Saturday, 30 July 2011

Haarlem History

The city of Haarlem was conveniently located only 10 minutes by train from my Great Aunt's house, and I had wanted to visit it ever since I had read, "The Hiding Place" by Corrie Ten Boom.
If you have never read or heard of this story, well...you should read the book. But basically it is the true story of a Dutch woman in her forties who helped Jews in Haarlem during World War II. It is a pretty incredible little book, and I knew I wanted to check out the Corrie Ten Boom Museum which is located in the original house.
The store is still running
It didn't take us long to get there from the train station. The front shop still operates as the "Ten Boom Jewelers" watch and jewelry store, and the museum can be found tucked a little ways down the side alley, where the Ten Booms lived. We arrived about a half hour early for the tour in English, which was perfect!
My friend Brittany had not read the book, and didn't know the story, so it was cool to get her reaction to it.
The house was decorated and arranged to look like it would have during the war years, and there were lots of pictures of the family and characters from the book on the wall.
The Ten Booms' living room
Our guide (who worked on a volunteer basis) was wonderful...very friendly and passionate about the story. She explained about how the Ten Boom household always had their door open to those in need, how they were involved in the Resistance, and how they carefully built the hiding place into Corrie's (already tiny) room by constructing a brick wall, and a sliding panel behind the closet...all seamlessly done. You literally could not tell that it was not original...apart from the fact that they took out the gap for interested tourists like myself!
The false wall.
The tour took maybe an hour, but it was very interesting and, in keeping with Corrie's generous ways, it is free (though you can make a donation, there is absolutely no pressure to do so). There is also a bookstore, selling Corrie's writings in many different languages, and a few other Hiding Place related things. Definitely worth a visit!
The Ten Booms hid ration cards and false identity papers in the sideboards.
After that we explored a little bit more of Haarlem, and I really loved it. While its only a short train ride from Amsterdam, it feels 100% more authentically Dutch, and sooo much less touristed! We literally felt like the only tourists in the city (that is a good thing).

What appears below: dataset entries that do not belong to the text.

Calculated properties

We ran PET-OMat-S (machine-learned potential) on a neutral S-on-Mo antisite in a sheet of MoS₂ (under +1.5% of biaxial strain in its plane, 36-atom cell, S-rich) and found that its defect formation enthalpy ΔHf is 3.5 eV.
{"formula": "2H-copper aluminum oxide", "sg": "P63/mmc", "case": "Fe-on-Al substitution, 1 out of 8", "xc": "r²SCAN+rVV10", "net spin magnetization integrated over the cell [Bohr magnetons]": 5, "highest spin magnetic moment among all atomic sites [Bohr magnetons]": 3.998}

Within HSE06, AgAlO2 (silver aluminium oxide) [P63/mmc] is found to have a mean electron mass of 0.51 m_e.
Au2Ag2Sn3 [Amm2] (in the Ni2Ag2Sn3 lattice) was studied in HSE06, where its density of states within about 0.2 eV of the Fermi level equals 0.272 states/eV per atom.
Within HSE06, Ir2RhSe8 [P-1] is found to have a density of states within about 0.4 eV of the Fermi level of 0.299 states/eV per atom.
Na2ZnBr2I2 [P1] was studied in LDA (remark: doubtful: it includes the strain energy of another functional's geometry), where its energy of formation equals -1.30 eV/atom.
Within HSE06, Au3GaSbBi [P21/m] is found to have a density of states within about 0.4 eV of the Fermi level of 0.281 states/eV per atom.
Within HSE06, Hf2NiAl3 [R-3m] is found to have a density of states within about 0.2 eV of the Fermi level of 0.518 states/eV per atom, a shear modulus (Hill average) of 95.30 GPa, a Young's modulus (Hill average) of 232.2 GPa, an elastic constant C11 of 260.6 GPa, an elastic constant C12 of 63.31 GPa and an elastic constant C13 of 77.37 GPa.
Heusler NbCo2Al [Fm-3m] was studied in PBEsol (remark: doubtful), where its spin polarisation near the Fermi level equals 41.46 %.
Within HSE06, LiICl2 [P63/mmc] is found to have a calculated smallest direct gap of 2.102 eV, a hole mass (harmonic mean over directions) of 0.957 m_e and a median energy of the optical transitions of 9.035 eV.
Within vdW-DF-cx, As2SSe2 [C2/m] (at 0.5 GPa) is found to have a mean electron mass of 0.12 m_e.
When MgTe (P63mc) is measured, the volume is 32.42 Å³/atom (diffraction). Within SevenNet-0 (machine-learned potential), zinc-blende magnesium telluride is found to have a volume of 34.5 Å³/atom.
Within PBEsol, Mg2TiGeO6 [C2/m] (in the Mg2SnGeO6 lattice) is found to have a calculated band gap of 2.36 eV.
Within SevenNet-l3i5 (machine-learned potential), Ga4SiC4 [P63mc] is found to have an energy of formation of 0.28 eV/atom.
Simulation summary

1. amorphous InGaZnO4 (cooled at 270 K/ps), Ga atom (neighbours O at 1.83, 1.84, 1.85 and 1.87 Å; nearest metal Zn at 3.01 Å; 2.47 Å from the defect) at interstitial H (charge +1; as a hydroxyl; nearest metals Ga at 2.5 Å, In at 2.7 Å, Zn at 3.0 Å, In at 3.2 Å and Ga at 3.6 Å): DFT-r2SCAN (remark: not checked against measurements; a learned potential made the glass; without the cell's charged background, about 0.2 eV higher per unit of positive charge; with the core hole its sign may differ) Ga 1s binding energy shift without final-state effects, relative to the Ga average in the defect-free film 0.24 eV, Ga 1s BE shift (initial state only, same atom, defective minus pristine) 0.68 eV
2. Ga2O3 (amorphous), Ga atom (bonded to 6 O; 3.98 Å from the defect) at interstitial H (charge +1; as a hydroxyl; nearest metals Ga at 2.4 Å, Ga at 2.5 Å, Ga at 2.7 Å, Ga at 3.1 Å and Ga at 3.3 Å): DFT-r2SCAN (remark: not checked against measurements; a learned potential made the glass; includes a lasting rearrangement of the glass; without the cell's charged background, about 0.2 eV higher per unit of positive charge; with the core hole its sign may differ) Ga 1s binding energy shift without final-state effects, relative to the Ga average in the defect-free film -0.22 eV, Ga 1s BE shift (initial state only, same atom, defective minus pristine) 0.00 eV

Calculated properties

Within SOGGA11, SrAgZn$_{2}$Ga in Imm2 is found to have a D(E) averaged from about 0.2 eV below to about 0.2 eV above E$_{F}$ of 0.510 states/eV per atom.

BaAgSi$_{3}$ in I4mm was studied in OFR2, where its D(E) averaged from about 0.2 eV below to about 0.2 eV above E$_{F}$ equals 0.224 states/eV per atom.

Within hybrid DFT (HSE06), Rh2IrSb in I4/mmm (on the lattice of Rh2CoSb) is found to have a D(E) averaged from about 0.2 eV below to about 0.2 eV above E$_{F}$ of 0.912 states/eV per atom and an average electron speed at the Fermi level of 2.751 10⁵ m/s.

GaWCN in P3m1 (on the lattice of AlWCN) was studied in MS2, where its D(E) averaged from about 0.2 eV below to about 0.2 eV above E$_{F}$ equals 0.226 states/eV per atom and its average electron speed at the Fermi level equals 4.672 10⁵ m/s.

Within r2SCAN+D3(BJ)-ATM, Ta2Ti3N5 in P-6m2 (on the lattice of Ta2W3N5) is found to have a D(E) averaged from about 0.2 eV below to about 0.2 eV above E$_{F}$ of 0.275 states/eV per atom, a spin polarization around the Fermi energy of -72.13 % and a largest local magnetic moment (spin contribution) of 0.598 μB.

BaScAl in P4/nmm was studied in HISS, where its D(E) averaged from about 0.2 eV below to about 0.2 eV above E$_{F}$ equals 0.228 states/eV per atom.

Cu$_{2}$Ga$_{2}$Al in P$\bar{3}$m1 was studied in rSCAN, where its D(E) averaged from about 0.2 eV below to about 0.2 eV above E$_{F}$ equals 0.328 states/eV per atom.

Within HSE12s, TiNiCuAl in F$\bar{4}$3m (+1% biaxial strain in the (001) plane) is found to have a D(E) averaged from about 0.2 eV below to about 0.2 eV above E$_{F}$ of 0.349 states/eV per atom, an average electron speed at the Fermi level of 4.462 10⁵ m/s, a ΔE vs. the undeformed cell of 1.272 meV per atom and an average in-plane stress (tensile positive) of 1.683 GPa.

TiMo$_{7}$ in P4/mmm (-3% biaxial strain in the (001) plane, other dimensions held) was studied in WC, where its D(E) averaged from about 0.2 eV below to about 0.2 eV above E$_{F}$ equals 0.486 states/eV per atom.

Y$_{2}$Au$_{2}$In in Cmmm was studied in DFT (PBEsol), where its D(E) averaged from about 0.2 eV below to about 0.2 eV above E$_{F}$ equals 0.639 states/eV per atom, its G$_{H}$ equals 32.49 GPa, its E$_{Hill}$ equals 85.73 GPa, its Poisson's ratio (Voigt–Reuss–Hill average) equals 0.319, its polycrystalline P-wave velocity equals 3.504 km s⁻¹ and its polycrystalline shear wave velocity equals 1.805 km s⁻¹.

Within MS-PBEl, Mg$_{2}$Cu$_{3}$As in R$\bar{3}$m is found to have a D(E) averaged from about 0.2 eV below to about 0.2 eV above E$_{F}$ of 0.262 states/eV per atom.

Within AM05, Heusler YPd$_{2}$Sn (at 2.5 GPa) is found to have a D(E) averaged from about 0.2 eV below to about 0.2 eV above E$_{F}$ of 0.507 states/eV per atom and an average electron speed at the Fermi level of 5.067 10⁵ m/s.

We even found a delicious fast food stand that sold krokets: a delicious Dutch delicacy, consisting of a thick stew-like filling, breaded and deep-friend to perfection. Brit said she liked them, and I ate....3....yes, I did. They were so good (but not as good as my mom's!).

I think I could live in Haarlem.

3 comments:

kristieinbc said...

I would love to see Corrie Ten Boom's house! What a great opportunity! I have to admit I am surprised your friend had not heard of the story.

Jill.and.Regis said...

I was surprised as well. Know what is interesting is, the guide said Corrie's story is much more well known in North America than it is in Holland!

Aneta said...

The Hiding Place is one of my favorite books of all time. It makes me cry every time. That would be a fantastic place to visit!